Jonathan D. Jones, director of the North Carolina Open Government Coalition and Sunshine Center, said that while the ruling was “a positive step, it’s not like it’s opening the door to all police files.” Because of the wording of the law, he said, officials are still able to fall back on the Family Educational Rights and Privacy Act, known as Ferpa, to avoid identifying students.
“In general, the police departments have a pretty good ability to withhold,” Mr. Jones said.
Reconciling police-record disclosure with Ferpa requirements can be complicated for colleges because circumstances surrounding the release of records are “fact-specific,” said Steven J. McDonald, general counsel at the Rhode Island School of Design. Institutions may release law-enforcement documents under their states’ public-records laws, he said, but campus officials could decide to leave off details that could be used to identify other students not named in a report. For example, a college could release the name of a student, but it might choose not to name the student’s fraternity or student organization, Mr. McDonald said.
And Ferpa, Mr. McDonald said, does not mandate what shows up on campus police departments’ incident reports in the first place, “so it’s possible they wouldn’t put names on an incident report, and if they don’t, there’s nothing state law could do to compel them.”
Christine R. Williams, an associate director for research, entrepreneurship, and professional education at the Center for Legal & Court Technology at the College of William & Mary, said institutions, public or not, often redact parts of arrest records, like the identity of a student not charged with a crime, before releasing the documents. When she worked in the general counsel’s office at the University of Akron several years ago, such redactions were “not uncommon,” she said.
“It’s a balancing effort between privacy interests and not wanting to damage someone irreparably, and the public’s right to know,” Ms. Williams said.

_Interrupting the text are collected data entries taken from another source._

{"compound": "ScHfP2", "space_group": "R-3m", "system": "(10-10) surface, 6.4 Å film", "method": "MS0", "remark": "doubtful: it includes the strain energy of another functional's geometry", "surface energy per unit area [J m⁻²]": 2.07}
{"compound": "Te2 Ti6 Zn1", "space_group": "P6̄2m, no. 189", "system": "(101̄0) surface, 18.3 Å film", "method": "optB86b-vdW", "remark": "doubtful: it includes the strain energy of another functional's geometry", "surface energy per unit area [J m⁻²]": 1.50}
{"compound": "In1 Ti2", "space_group": "Cmcm, no. 63", "system": "(001) surface, 12.0 Å film", "method": "r2SCAN", "surface energy per unit area [J m⁻²]": 1.79}
{"compound": "Pd6Ge2As", "space_group": "P-62m", "system": "(10-10) surface, 11.9 Å film", "method": "r2SCAN", "surface energy per unit area [J m⁻²]": 1.37}
{"compound": "ceria (ceric oxide)", "space_group": "Fm3̄m, no. 225", "system": "(111) surface, 15.6 Å film", "method": "r2SCAN", "surface energy per unit area [J m⁻²]": 0.86, "measured": "CeO2 (Fm-3m): mean surface energy 1.16 J/m² (surface enthalpy, anhydrous surface, averaged over facets, calorimetry on nanoparticles)"}
{"compound": "monoclinic germanium(IV) oxide", "system": "(001) surface, 4.4 Å film", "method": "PET-OMAD-S (machine-learned potential)", "surface energy per unit area [J m⁻²]": 1.51}
{"compound": "As2 Pt1 Rb4", "space_group": "R3̄m, no. 166", "system": "(112̄0) surface, 5.8 Å film", "method": "PET-OMat-S (machine-learned potential)", "surface energy per unit area [J m⁻²]": 0.16}
{"compound": "As2 Pd3", "space_group": "Ibam, no. 72", "system": "(010) surface, 10.2 Å film", "method": "PBEsol", "surface energy per unit area [J m⁻²]": 0.80}
{"compound": "Co1 Fe6 Ni1 Pt2", "space_group": "P4mm, no. 99", "system": "(110) surface, 3.8 Å film", "method": "SevenNet-l3i5 (machine-learned potential)", "surface energy per unit area [J m⁻²]": 1.39}
{"compound": "CrPdP", "space_group": "P-62m", "system": "(10-10) surface, 10.9 Å film", "method": "SevenNet-0 (machine-learned potential)", "surface energy per unit area [J m⁻²]": 0.94}
{"compound": "aluminum(III) oxide (Al₂O₃)", "space_group": "P6₃/mmc, no. 194", "system": "(101̄0) surface, 7.8 Å film", "method": "r2SCAN", "surface energy per unit area [J m⁻²]": 1.61, "measured": "Al2O3 (phase not stated): mean surface energy 0.905 J/m² (face)"}
{"compound": "Ag3 In1 Zn3", "space_group": "P6₃/m, no. 176", "system": "(0001) surface, 11.6 Å film", "method": "r2SCAN", "surface energy per unit area [J m⁻²]": 0.74}
{"compound": "In1 Pt2 Sc3", "space_group": "P4/mmm, no. 123", "system": "(101) surface, 6.3 Å film", "method": "r2SCAN+SOC", "remark": "doubtful: it includes the strain energy of another functional's geometry", "surface energy per unit area [J m⁻²]": 1.54}
{"compound": "Cs2 Pb1 S4 Zn2", "space_group": "C2/m, no. 12", "system": "(010) surface, 8.1 Å film", "method": "PBEsol+D3(BJ)", "remark": "doubtful: it includes the strain energy of another functional's geometry", "surface energy per unit area [J m⁻²]": 0.64}
{"compound": "calcium triphosphide (CaP₃)", "space_group": "C2/m, no. 12", "system": "(110) surface, 10.6 Å film", "method": "r2SCAN", "surface energy per unit area [J m⁻²]": 0.92}
{"compound": "distrontium stannate (Sr₂SnO₄)", "space_group": "Cmce, no. 64", "system": "(110) surface, 10.4 Å film", "method": "r2SCAN+D3(BJ)", "surface energy per unit area [J m⁻²]": 1.54}
{"compound": "potassium hexahydridosilicate (K₂SiH₆)", "space_group": "P3̄m1, no. 164", "system": "(112̄0) surface, 5.3 Å film", "method": "LDA", "remark": "doubtful: it includes the strain energy of another functional's geometry", "surface energy per unit area [J m⁻²]": 0.46}
{"compound": "NaO", "space_group": "P63/mmc", "system": "(11-20) surface, 9.2 Å film", "method": "MACE-MPA-0 (machine-learned potential)", "surface energy per unit area [J m⁻²]": 0.70}
{"compound": "Pd2Au8Al", "space_group": "C2/m", "system": "(100) surface, 20.7 Å film", "method": "PBEsol", "surface energy per unit area [J m⁻²]": 1.46}
{"compound": "Au2 Pd5 Zn2", "space_group": "C2/m, no. 12", "system": "(100) surface, 11.2 Å film", "method": "HSE06", "remark": "doubtful: it includes the strain energy of another functional's geometry", "surface energy per unit area [J m⁻²]": 1.33}
{"compound": "Al1 Ga1 N4 Sc2", "space_group": "C2/m, no. 12", "system": "(010) surface, 7.7 Å film", "method": "HSE06", "surface energy per unit area [J m⁻²]": 2.68}
{"compound": "In2 Mg1 P2", "space_group": "P6₃/mmc, no. 194", "system": "(101̄0) surface, 6.8 Å film", "method": "HSE06", "remark": "doubtful: it includes the strain energy of another functional's geometry", "surface energy per unit area [J m⁻²]": 1.19}
{"compound": "Ca1 Mn1 Sb2", "space_group": "P4/nmm, no. 129", "system": "(100) surface, 4.3 Å film", "method": "CHGNet 0.3.0 (machine-learned potential)", "remark": "not the ground state", "surface energy per unit area [J m⁻²]": 0.51}
{"compound": "Co2 Sn1 Zr2", "space_group": "P4/mbm, no. 127", "system": "(100) surface, 3.5 Å film", "method": "PET-OMat-S (machine-learned potential)", "surface energy per unit area [J m⁻²]": 1.54}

Daniel J. Anderson, vice president for university communications at Elon University, said that before the North Carolina law passed, officials at the institution were never “withholding information per se.” He said the university’s police force — which includes 17 sworn police officers, 16 security staff members, and five dispatchers — uses the same software programs as the municipal police department in the surrounding town of Elon, N.C.

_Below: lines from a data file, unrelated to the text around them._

{"compound": "tetrapalladium sulfide", "space_group": "P-421c", "method": "rSCAN", "formation energy [eV per atom]": -0.22, "experiment": "formation enthalpy -16.5 kcal/mol (298 K)"}
{"compound": "ordered Cd0.25Hg0.75S0.5Te0.25Se0.25", "space_group": "Imm2", "method": "PBEsol", "formation energy [eV per atom]": -0.27}
{"compound": "Sc3SbTe2", "space_group": "C2/c", "method": "r2SCAN", "formation energy [eV per atom]": -1.26}
{"compound": "Ga2NbV2", "space_group": "P4/mbm", "method": "rSCAN", "remark": "doubtful: it includes the strain energy of another functional's geometry", "formation energy [eV per atom]": -0.25}
{"compound": "AuLaPdSn2", "space_group": "P21/m", "method": "r²SCAN+D3(BJ)-ATM", "formation energy [eV per atom]": -0.81}
{"compound": "ordered Cs2SeTe0.5S1.5", "space_group": "P1", "method": "PBEsol", "formation energy [eV per atom]": -0.82}
{"compound": "ordered Rb0.5Li0.5Cl", "space_group": "P4/nmm", "method": "r²SCAN+rVV10+SOC", "formation energy [eV per atom]": -2.21}
{"compound": "CaPd2Zn2", "space_group": "I4/mmm", "method": "PET-OMat-S (machine-learned potential)", "formation energy [eV per atom]": -0.58}
{"compound": "P3Y2Zr", "space_group": "I4/mmm", "method": "PBEsol", "formation energy [eV per atom]": -1.59}
{"compound": "Pb3SSe2TeZn", "space_group": "Amm2", "method": "PET-OMAD-S (machine-learned potential)", "formation energy [eV per atom]": -0.41}
{"compound": "CdCu2GeSTe3", "space_group": "Cm", "method": "HSE06", "formation energy [eV per atom]": -0.34}
{"compound": "AgBr2Cl2LiTl2", "space_group": "Pmm2", "method": "MACE-MPA-0 (machine-learned potential)", "formation energy [eV per atom]": -1.08}
{"compound": "Cu4Pt5", "space_group": "I4/mmm", "method": "r²SCAN-L", "remark": "doubtful: it includes the strain energy of another functional's geometry", "formation energy [eV per atom]": -0.10}
{"compound": "InAu2Sb", "space_group": "R-3m", "method": "r²SCAN+SOC", "remark": "doubtful: it includes the strain energy of another functional's geometry", "formation energy [eV per atom]": -0.09}
{"compound": "Ge2Ni3", "space_group": "Pmma", "method": "PBEsol", "formation energy [eV per atom]": -0.36}
{"compound": "Hf4Ir3Cu", "space_group": "I4/mmm", "method": "r2SCAN", "formation energy [eV per atom]": -0.81}
{"compound": "Au2Ga2MgSr", "space_group": "P-3m1", "method": "PET-OMat-S (machine-learned potential)", "formation energy [eV per atom]": -0.61}
{"compound": "Ge2HfNi3", "space_group": "P63/mmc", "method": "r²SCAN+rVV10", "remark": "doubtful: it includes the strain energy of another functional's geometry", "formation energy [eV per atom]": -0.50}
{"compound": "Sb3TeY4", "space_group": "Cmmm", "method": "HSE06", "remark": "doubtful: it includes the strain energy of another functional's geometry", "formation energy [eV per atom]": -1.48}
{"compound": "MgY2Ni9", "space_group": "R3m", "method": "SevenNet-0 (machine-learned potential)", "formation energy [eV per atom]": -0.37}
{"compound": "Zr5TaRu8Ga2", "space_group": "P2/m", "method": "r2SCAN", "formation energy [eV per atom]": -0.69}
{"compound": "CuSc6Te2", "space_group": "P-62m", "method": "LAK", "remark": "doubtful: it includes the strain energy of another functional's geometry", "formation energy [eV per atom]": -0.57}
{"compound": "CuIr2Sc3", "space_group": "Cmmm", "method": "PET-OMat-S (machine-learned potential)", "formation energy [eV per atom]": -0.80}
{"compound": "Ga3NbTi4", "space_group": "I4/mcm", "method": "SevenNet-l3i5 (machine-learned potential)", "formation energy [eV per atom]": -0.42}
{"compound": "yttrium digermanate", "space_group": "C2/m", "method": "AM05", "formation energy [eV per atom]": -2.54}
{"compound": "LaO3", "space_group": "Cmcm", "method": "r²SCAN+D3(BJ)-ATM", "formation energy [eV per atom]": -2.32}
{"compound": "MoTa4V", "space_group": "P4/mmm", "method": "r2SCAN", "formation energy [eV per atom]": -0.06}
{"compound": "S4TeZr", "space_group": "P2/m", "system": "sheet, 1-layer", "method": "r²SCAN+D3(BJ)", "formation energy [eV per atom]": -0.86}
{"compound": "FeGe4Mn4Ni3", "space_group": "Imm2", "method": "PBEsol", "formation energy [eV per atom]": -0.23}
{"compound": "BrI5IrLi2", "space_group": "Cm", "method": "rVV10", "formation energy [eV per atom]": -0.94}
{"compound": "As2BaIr", "space_group": "Cmcm", "method": "r²SCAN+D3(BJ)-ATM+SOC", "remark": "doubtful: it includes the strain energy of another functional's geometry", "formation energy [eV per atom]": -0.85}
{"compound": "Ba2CoCu2O2SSe", "space_group": "Cmmm", "method": "r2SCAN", "remark": "doubtful: the cell isn't fully relaxed", "formation energy [eV per atom]": -1.51}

He said the university’s police department releases what’s called a “Page 1 and 2" incident report, which can include information like the name of a suspect, a witness, or a victim; details about property or drugs involved; and the responding officer’s narrative — all information also included in city reports.
But because of Ferpa restrictions, Mr. Anderson said, it would “be likely” that a report from the Elon University Police Department would contain less information in the narrative than would one from the city’s police force. Even after the North Carolina court ruling, he said, university officials did not provide requested information to student journalists because the state’s court ruled the institution had responded appropriately according to laws at the time.
“The ironic thing” about the new law, he said, is that “it really didn’t change much in the way we actually do day-to-day operations.”